Let’s use the constant product formula (x * y = k) using the pool’s total asset value. **x** is 50 ETH and **y** is 50,000 DAI. Multiplied, this gives us: 2.500,000 (USD). This is the base liquidity that the pool needs to maintain.

Automated market makers don’t rely on an order book; liquidity remains constant in the pool, in this case, $2.500,000. What determines the price of all the assets in a pool is the ratio between them, **not the prices seen in exchanges**.

So if the price of ETH doubles in the next month, now worth $2,000 apiece, the AMM’s algorithm re-adjusts the balance in the pool with the **formula we used**. To keep the 50/50 ratio, the pool would now have 35 ETH and 70,710 DAI. If we multiply that, we have $2,500,000.

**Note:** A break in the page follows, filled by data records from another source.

CaBaH₄ (Pmn2₁) | PBE+D3(BJ) | theoretical lowest direct band-gap energy E_dir 3.180 eV
Al₂B₂N₃P (P6̄m2) | PBE+D3(BJ) | theoretical lowest direct band-gap energy E_dir 0.840 eV
AuCsF₂ (R3̄m), on the lattice of CsAgF2 | PBEsol+U | theoretical lowest direct band-gap energy E_dir 0.316 eV
ZrTiO₄ (R3̄m), at 3 GPa | DFT (PBEsol) | theoretical lowest direct band-gap energy E_dir 1.883 eV [lab value: ZrTiO4 (alloy, Pbcn) at ambient pressure: band gap = 3.65 eV (diffuse reflectance at room temperature)]
CdPbRb₂Br₆ (P4/mmm) | rVV10 | theoretical lowest direct band-gap energy E_dir 1.885 eV
NbScSr₂O₆ (P4/mmm) | DFT (PBE) | theoretical lowest direct band-gap energy E_dir 0.952 eV
NbTaLi₂O₆ (R3̄) | DFT (PBE) | theoretical lowest direct band-gap energy E_dir 3.026 eV
MoWS₃Te (P3m1), -4.5% biaxial strain in the (0001) plane, other dimensions held | HSE06@PBE | theoretical lowest direct band-gap energy E_dir 1.405 eV
CuBiBr2I2 (P2/m), at 3 GPa | PBE+D3(BJ) | theoretical lowest direct band-gap energy E_dir 0.462 eV
Sc2GaAlO6 (Cm), +1.5% uniaxial strain along [100] | B3LYP | theoretical lowest direct band-gap energy E_dir 4.936 eV
NbLaO₄ (P4̄m2), on the lattice of LuNbO4 | DFT (PBE) | theoretical lowest direct band-gap energy E_dir 1.075 eV [lab value: unstrained NbLaO4 (monoclinic fergusonite, C2/c): band gap = 4.35 eV (powder, UV-vis diffuse reflectance)]
vacancy-ordered double perovskite Cs2SnCl6 (Fm-3m), -1% biaxial strain in the (001) plane | HSE06@PBE | theoretical lowest direct band-gap energy E_dir 3.926 eV [lab value: unstrained Cs2SnCl6 (vacancy-ordered double perovskite, Fm-3m): band gap = 3.9 eV]
Mn₂SrBaO₆ (P6̄m2), spins alternating (0001) planes | MS2 | theoretical lowest direct band-gap energy E_dir 2.810 eV
WPb₃S₆ (Fm3̄m), on the lattice of Ba3WS6 | HSEsol | theoretical lowest direct band-gap energy E_dir 0.256 eV
α-GeTe, +1.2% uniaxial strain along [0001] | HSE06@PBE (remark: doubtful: the step to a band edge, which was taken from another method's bands, may not hold here) | theoretical lowest direct band-gap energy E_dir 0.823 eV
CdTe (P6₄22) | revPBE (remark: doubtful: the gap is so narrow that the bands may be crossed or inverted) | theoretical lowest direct band-gap energy E_dir 0.163 eV [lab value: CdTe (zincblende, F-43m): band gap = 1.56 eV (300 K)]
CdMg3O4 (Cm) | PBE0@PBE | theoretical lowest direct band-gap energy E_dir 4.215 eV
beta-InSe (P63/mmc) | PBEsol0 | theoretical lowest direct band-gap energy E_dir 1.598 eV [lab value: band gap = 1.34 eV (as the energy of the lowest free exciton, at 17 K, by optical absorption, on a single crystal)]
TiZrHfO₆ (P3m1) | DFT (PBE) | theoretical lowest direct band-gap energy E_dir 2.057 eV
zincblende BAs | GW (G₀W₀@PBE) | theoretical lowest direct band-gap energy E_dir 4.103 eV [lab value: smallest direct gap = 4.12 eV (zinc blende, 300 K, spectroscopic ellipsometry)]
GeSiP₂ (P3m1) | optB88-vdW | theoretical lowest direct band-gap energy E_dir 1.157 eV
InCl, freestanding sheet | revPBE | theoretical lowest direct band-gap energy E_dir 2.982 eV
Cd₂SSe (P3m1), at 2 GPa | DFT (r2SCAN) | theoretical lowest direct band-gap energy E_dir 1.273 eV
Mg₂SSe (P4̄m2) | hybrid DFT (HSE06) | theoretical lowest direct band-gap energy E_dir 3.841 eV
Si₂GeSn (P4̄m2), -0.75% biaxial strain in the (001) plane | DFT (LDA) (remark: doubtful: the gap is so narrow that the bands may be crossed or inverted) | theoretical lowest direct band-gap energy E_dir 0.171 eV
SnZn₂GeO₆ (R3), +0.75% biaxial strain in the (0001) plane | HSE06@PBE | theoretical lowest direct band-gap energy E_dir 3.733 eV
Bi2Se3, sheet | revPBE | theoretical lowest direct band-gap energy E_dir 1.312 eV
Pb₂RbPBr₂ (P6̄m2), +1% biaxial strain in the (0001) plane | GW (G₀W₀@PBE) | theoretical lowest direct band-gap energy E_dir 0.557 eV
r-BN (R3m) | B3LYP | theoretical lowest direct band-gap energy E_dir 6.436 eV [lab value: BN (hexagonal (h-BN), P63/mmc): smallest direct gap = 6.45 eV (film, doped, 300 K, photocurrent excitation spectroscopy)]
Hf₂Cu₂RbCsN₄ (I4̄2m), +1% biaxial strain in the (001) plane | DFT (PBE) | theoretical lowest direct band-gap energy E_dir 0.728 eV
MgCd₂Se₃ (P3m1), +1.5% uniaxial strain along [1-100] | DFT (PBE) | theoretical lowest direct band-gap energy E_dir 1.035 eV
NbTaK₂O₆ (R3m) | hybrid DFT (HSE06) | theoretical lowest direct band-gap energy E_dir 3.601 eV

Calculated properties

Q: What does r²SCAN give for the (10-10) surface of SrMg5P4 (P-3m1) (ending in half a plane of SrMg over Mg2P2)?
A: The azimuthally averaged tensile surface stress is -0.8 N/m.

Task: estimate the r²SCAN result for the (011) surface of Ca2Ir2In (Immm) (ending in half a plane of In over CaIr).
Answer: azimuthally averaged tensile surface stress 0.7 N/m

Task: estimate the r²SCAN result for the (010) surface plane of Bi₂O₂S (bismuth oxysulphide) (No. 58) (half a layer of S termination above Bi).
Answer: azimuthally averaged tensile surface stress -0.1 N/m

Q: What does r²SCAN give for NiIr(112) (No. 141) (NiIr termination above NiIr)?
A: The azimuthally averaged tensile surface stress is 3.3 N/m.

Task: estimate the r²SCAN result for ordered W₀.₂₅Mo₀.₇₅(110) (No. 123) (WMo₃ termination above WMo₃).
Answer: azimuthally averaged tensile surface stress 3.5 N/m

Q: What does r²SCAN give for the (100) surface of U2Co2In (P4/mbm) (ending in U over Co)?
A: The azimuthally averaged tensile surface stress is 0.6 N/m.

Q: What does r²SCAN give for shandite Ni₃Pb₂S₂(011̄2) (half a layer of NiPb₂ termination above S)?
A: The azimuthally averaged tensile surface stress is 0.9 N/m.

Task: estimate the r²SCAN result for the (110) surface of Fe3PtN (Pm-3m) (ending in half a plane of Fe over FePtN).
Answer: azimuthally averaged tensile surface stress 0.6 N/m

Task: estimate the r²SCAN result for the (110) surface of antiperovskite Mn3PdN (Pm-3m) (ending in half a plane of Mn over MnPdN).
Answer: azimuthally averaged tensile surface stress 0.9 N/m

Q: What does r²SCAN give for the (010) surface plane of BiCd₂O₂(AsO₄) (No. 36) (2 O termination above OAs)?
A: The azimuthally averaged tensile surface stress is 0.7 N/m.

Task: estimate the r²SCAN result for the (110) surface of Y2ZrS5 (Pnma) (ending in S over 2 S).
Answer: azimuthally averaged tensile surface stress 1.4 N/m

Q: What does r²SCAN give for TiTa₃Nb(100) (No. 12) (TaNb termination above TiTa)?
A: The azimuthally averaged tensile surface stress is 1.7 N/m.

Q: What does r²SCAN give for Sr₃In₂Ge(021) (No. 63) (Sr termination above SrGe and In)?
A: The azimuthally averaged tensile surface stress is 0.3 N/m.

Q: What does r²SCAN give for La₂Ni₄GaP₃(112) (No. 115) (NiP termination above La₂Ni₂GaP)?
A: The azimuthally averaged tensile surface stress is 1.0 N/m.

Task: estimate the r2SCAN+rVV10 result for Sr₃InP₃(100) (No. 62) (P termination above Sr).
Answer: azimuthally averaged tensile surface stress 0.7 N/m

Task: estimate the r²SCAN result for Bi₃ScO₆(112̄0) (No. 148) (Bi termination above O).
Answer: azimuthally averaged tensile surface stress 0.2 N/m

Task: estimate the r²SCAN result for the (010) surface of Sr2IrSi3 (Fmmm) (ending in half a plane of Sr over IrSi3).
Answer: azimuthally averaged tensile surface stress 0.2 N/m

Q: What does r²SCAN give for the (121) surface of MgZn3Ga2 (Immm) (ending in Zn over Zn and 2 Ga)?
A: The azimuthally averaged tensile surface stress is 1.5 N/m.

Task: estimate the r²SCAN result for Gd₅Fe₂B₆(0001) (No. 166) (half a layer of Gd termination above 2 Gd).
Answer: azimuthally averaged tensile surface stress 1.0 N/m

Task: estimate the r²SCAN result for the (100) surface of TaSiAs (P4/nmm) (ending in half a plane of TaSiAs over TaSiAs).
Answer: azimuthally averaged tensile surface stress 1.6 N/m

Q: What does r²SCAN give for anti-CdI2-type ditantalum carbide(101̄0) (Ta termination above C)?
A: The azimuthally averaged tensile surface stress is 2.9 N/m.

Task: estimate the r²SCAN result for Y₂Ru₃Ir(101̄1) (No. 194) (half a layer of Ir termination above YRu).
Answer: azimuthally averaged tensile surface stress 2.6 N/m

Q: What does r²SCAN give for the (201̄) surface plane of K₂PaF₇ (potassium heptafluoroprotactinate(V)) (No. 15) (half a layer of F termination above F)?
A: The azimuthally averaged tensile surface stress is 0.5 N/m.

Task: estimate the r²SCAN result for the (001) surface of LaCu2O4 (I41/a) (ending in half a plane of Cu over 2 O).
Answer: azimuthally averaged tensile surface stress 1.2 N/m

All good —but when does impermanent loss kick in?

If you want to withdraw your funds, you have to take the 20% share of the updated prices of the assets you deposited:

- 20% of 35 is 7 ETH
- 20% of 70,710 DAI is 14,142 DAI.
- If 1 ETH equals $2,000, and we multiply it by 7, that gives us 14,000,
- Adding the 14,142 DAI, you’d receive $28,142.

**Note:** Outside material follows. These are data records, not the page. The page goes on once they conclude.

[DFT-r2SCAN] LiCu2BP2O8(OH)2 [C2/c, no. 15]: pressure coefficient of the band gap dE_g/dP = -46.3 meV/GPa, computed band gap volume deformation potential = 2.90 eV, computed volume deformation potential of the minimum direct band gap = 2.67 eV, relative change in magnetic moment per unit volumetric strain, (dM/M)/(dV/V) = 0.04, incompressibility K = 62.6 GPa
[r2SCAN+rVV10] C12H14CuN4O4 [P21]: pressure coefficient of the band gap dE_g/dP = -53.0 meV/GPa, computed band gap volume deformation potential = 0.57 eV, computed volume deformation potential of the minimum direct band gap = 2.15 eV, incompressibility K = 10.7 GPa
[DFT-r2SCAN] CsK2Yb(PO4)2 [P-3m1, no. 164]: pressure coefficient of the band gap dE_g/dP = 17.3 meV/GPa, computed band gap volume deformation potential = -0.99 eV, computed volume deformation potential of the minimum direct band gap = -1.02 eV, relative change in magnetic moment per unit volumetric strain, (dM/M)/(dV/V) = 0.02, incompressibility K = 57.0 GPa
[r2SCAN+rVV10] CsTbS2 [R-3m] (remark: 4f levels left out): pressure coefficient of the band gap dE_g/dP = -42.3 meV/GPa, computed band gap volume deformation potential = 2.02 eV, computed volume deformation potential of the minimum direct band gap = 1.66 eV, incompressibility K = 47.6 GPa
[DFT-r2SCAN] tetragonal strontium molybdate(VI): pressure coefficient of the band gap dE_g/dP = -4.9 meV/GPa, computed band gap volume deformation potential = 0.36 eV, computed volume deformation potential of the minimum direct band gap = 0.36 eV, incompressibility K = 72.8 GPa; vs measured: bulk modulus 73 GPa (from elastic constants compiled in Landolt-Börnstein)
[r2SCAN+rVV10] Rb2Pt3S4 [Fmmm, no. 69]: pressure coefficient of the band gap dE_g/dP = -46.1 meV/GPa, computed band gap volume deformation potential = 1.30 eV, computed volume deformation potential of the minimum direct band gap = 1.44 eV, incompressibility K = 28.1 GPa
[r2SCAN+rVV10] C24H22Cu2I2N4 [P-1, no. 2]: pressure coefficient of the band gap dE_g/dP = -34.7 meV/GPa, computed band gap volume deformation potential = 0.46 eV, computed volume deformation potential of the minimum direct band gap = 0.20 eV, incompressibility K = 13.4 GPa
[r2SCAN+rVV10] CuGa2AsTe2 [I-4m2, no. 119]: pressure coefficient of the band gap dE_g/dP = 84.2 meV/GPa, computed band gap volume deformation potential = -5.30 eV, computed volume deformation potential of the minimum direct band gap = -5.30 eV, incompressibility K = 62.9 GPa
[r2SCAN+U] VO(H2PO4)2 [P4/ncc]: pressure coefficient of the band gap dE_g/dP = -66.6 meV/GPa, computed band gap volume deformation potential = 3.06 eV, computed volume deformation potential of the minimum direct band gap = 3.02 eV, relative change in magnetic moment per unit volumetric strain, (dM/M)/(dV/V) = 0.22, incompressibility K = 45.9 GPa
[r2SCAN+rVV10] GaTeS3 [P2_1/c, no. 14]: pressure coefficient of the band gap dE_g/dP = -75.2 meV/GPa, computed band gap volume deformation potential = 1.61 eV, computed volume deformation potential of the minimum direct band gap = 1.70 eV, incompressibility K = 21.5 GPa
[r2SCAN+rVV10] Ba4Te3S [Pmmm]: pressure coefficient of the band gap dE_g/dP = -52.9 meV/GPa, computed band gap volume deformation potential = 1.85 eV, computed volume deformation potential of the minimum direct band gap = 1.85 eV, incompressibility K = 34.9 GPa
[r2SCAN+U] Mn3Cr3W2O16 [P1, no. 1]: pressure coefficient of the band gap dE_g/dP = 6.8 meV/GPa, computed band gap volume deformation potential = -0.86 eV, computed volume deformation potential of the minimum direct band gap = -1.08 eV, relative change in magnetic moment per unit volumetric strain, (dM/M)/(dV/V) = 0.32, incompressibility K = 126 GPa
[DFT-r2SCAN] La2ZrO5 [Pnma, no. 62]: pressure coefficient of the band gap dE_g/dP = -16.2 meV/GPa, computed band gap volume deformation potential = 2.30 eV, computed volume deformation potential of the minimum direct band gap = 0.44 eV, incompressibility K = 142 GPa
[DFT-r2SCAN] SmAsO4 [I41/amd] (remark: 4f levels left out): pressure coefficient of the band gap dE_g/dP = 43.2 meV/GPa, computed band gap volume deformation potential = -5.73 eV, computed volume deformation potential of the minimum direct band gap = -5.73 eV, incompressibility K = 132 GPa
[r2SCAN+rVV10] Rb2MoO2S2 [C2/c, no. 15]: pressure coefficient of the band gap dE_g/dP = -116 meV/GPa, computed band gap volume deformation potential = 2.15 eV, computed volume deformation potential of the minimum direct band gap = 1.07 eV, incompressibility K = 18.6 GPa
[DFT-r2SCAN] Ca2Ir3O8 [C2/m]: pressure coefficient of the band gap dE_g/dP = -5.9 meV/GPa, computed band gap volume deformation potential = 0.78 eV, computed volume deformation potential of the minimum direct band gap = 0.89 eV, relative change in magnetic moment per unit volumetric strain, (dM/M)/(dV/V) = 0.50, incompressibility K = 133 GPa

If you would simply hold your assets in a wallet, you could have made $30,000, since 10 ETH * $2,000 = $20,000 plus the 10,000 DAI you already had deposited. 30,000 minus 28,142 = 1,858; this difference is the impermanent loss.

But, again, isn’t it just better to simply hold your assets? Note that it’s called impermanent loss (which is a slightly misleading term) because the losses only become realized once you cash out. However, if the cryptocurrencies can return to their original value when deposited, then it offsets the losses.

Also, In this example, we are not considering trading fees that you can earn for providing the liquidity, which can potentially counteract the impermanent loss. In Uniswap, whenever someone trades on the exchange, they pay a 0.3% fee which is added to the liquidity pool and distributed proportionately to all liquidity providers.

## How Can You Avoid Impermanent Loss?

Here’s the skinny: you probably won’t get rid of impermanent loss completely —but there are ways to minimize the loss:

- Avoid AMMs with highly volatile assets since you are more exposed to impermanent loss.
- See if the trading fees on the liquidity pool are sufficient to counteract the impermanent loss.
- You could choose a pool of stablecoin pairs —they are safer since their value doesn’t change much, but you won’t capitalize on it as much as you would with cryptocurrencies.
- Know when to back out: cryptocurrencies are subject to extreme price swings. Know when to retreat before the market takes a bigger downturn and the current price of your deposited assets is too far out from the starting price.

## Final Thoughts on Impermanent Loss: Is the Risk Worth It?

Yield farming, while highly profitable if done right, also conveys a handful of risks. Markets can go up, down, sideways, in circles —no matter what direction prices go, impermanent loss can happen when there’s price divergence.

To wrap things up:

- You should be mindful of impermanent loss before joining a liquidity pool
- Calculate impermanent loss based on the formulas we used in the examples above
- You can’t get rid of impermanent loss completely, but look for ways to minimize the risk

Anyone looking to become a liquidity provider should understand the concept of impermanent loss. And while there are ways to decrease its impact, you might want to start with a small number of tokens and calculate both your returns and the impermanent loss when you cash out.